From the entries below, extract every line that includes the word "give".

** Opening Material for the task block **

Formula & Symmetry & Case & Functional & Remark & E$_{surf}$ [J/m²] \\
\hline
Sr$_6$SeTe$_5$(010) surface & C2/m & film thickness 13.9 Å & r2SCAN+SOC & doubtful: it includes the strain energy of another functional's geometry & 0.63 \\
AgInSe$_2$(11$\bar{2}$0) surface & R3m & film thickness 6.5 Å & MACE-MPA-0 (machine-learned potential) & - & 0.23 \\
PdSnSe2 & R-3m & (11-20) surface, 5.9 Å film & PBEsol & - & 0.52 \\
PdTe(11$\bar{2}$0) surface & R3m & film thickness 16.6 Å & HSE06 & doubtful: it includes the strain energy of another functional's geometry & 0.34 \\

BeCN$_2$ in I$\bar{4}$m2, +1% uniaxial strain along [001] by LDA => volume 9.1 A^3/atom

Calculated properties

Task: estimate the r2SCAN+U result for LiNpO2(PO4) in #2.
Answer: net spin moment 0.11 μB/atom

Task: estimate the r2SCAN+U result for Li8Ti4O11 in P1.
Answer: net spin moment 0.00 μB/atom

Task: estimate the DFT-r2SCAN result for Sc4O in #221.
Answer: net spin moment 0.69 μB/atom

Task: estimate the r2SCAN+U result for Rb2MnSbF6 in #139.
Answer: net spin moment 0.00 μB/atom

Task: estimate the DFT-r2SCAN result for Ca2Fe2As2N in #12.
Answer: net spin moment 0.00 μB/atom

Task: estimate the DFT-r2SCAN result for CaLaMg2 in P4/mmm.
Answer: net spin moment 0.10 μB/atom

Q: What does DFT-r2SCAN give for Rb2MnH6 in #225?
A: The net spin moment is 0.00 μB/atom.

Task: estimate the DFT-r2SCAN result for Mg2RhPd9 in #123.
Answer: net spin moment 0.00 μB/atom

Q: What does DFT-r2SCAN give for CePt4In in #216?
A: The net spin moment is 0.00 μB/atom.

Task: estimate the DFT-r2SCAN result for Sr2TiPd4Sb3 in #115.
Answer: net spin moment 0.12 μB/atom

Q: What does r2SCAN+rVV10 give for CsKCuCl4 in #11?
A: The net spin moment is 0.00 μB/atom.

Task: estimate the r2SCAN+U result for SrCrO3 in #127.
Answer: net spin moment 0.00 μB/atom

DFT results

InAlSb2 (P3m1) by PET-OMAD-S (machine-learned potential) (remark: without LO-TO splitting) -> ω_max(Γ) 296 1/cm
Pb2ZrSnO6 (Cm) by SevenNet-0+D3(BJ) (machine-learned potential) (remark: without LO-TO splitting) -> ω_max(Γ) 758 1/cm
Fe4Ni (Fmmm) by EAM (force field) (remark: without LO-TO splitting) -> ω_max(Γ) 400 1/cm
marcasite-type RuSb2 (Pnnm), biaxially strained by +0.75% in the (100) plane by PET-OMat-S (machine-learned potential) (remark: without LO-TO splitting) -> ω_max(Γ) 229 1/cm
CsCaBr3 (P63/mmc) by GGA-PBEsol (remark: without LO-TO splitting) -> ω_max(Γ) 281 1/cm
In2GaAl2As5 (R3m) by PET-MAD-S 1.6 (machine-learned potential) (remark: without LO-TO splitting) -> ω_max(Γ) 375 1/cm
CoRuNi2Ge4 (Pm) by MACE-MPA-0 (machine-learned potential) (remark: without LO-TO splitting) -> ω_max(Γ) 258 1/cm
SiGe (P1), at 10 GPa by SevenNet-0 (machine-learned potential) (remark: doubtful; without LO-TO splitting) -> ω_max(Γ) 426 1/cm [lab value: Si0.5Ge0.5 (diamond-type random alloy, Fd-3m): highest zone-centre phonon 490 cm⁻¹ (film, 300 K, Raman scattering)]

Q: What does DFT-PBEsol give for the (10-10) surface of hexagonal Na₃P (thickness t = 17.1 Å)?
A: The surface energy γ is 0.82 J m⁻².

** Closing Material for the task block **

### Solution below
Q: What does DFT-r2SCAN give for Rb2MnH6 in #225?
Q: What does DFT-r2SCAN give for CePt4In in #216?
Q: What does r2SCAN+rVV10 give for CsKCuCl4 in #11?
Q: What does DFT-PBEsol give for the (10-10) surface of hexagonal Na₃P (thickness t = 17.1 Å)?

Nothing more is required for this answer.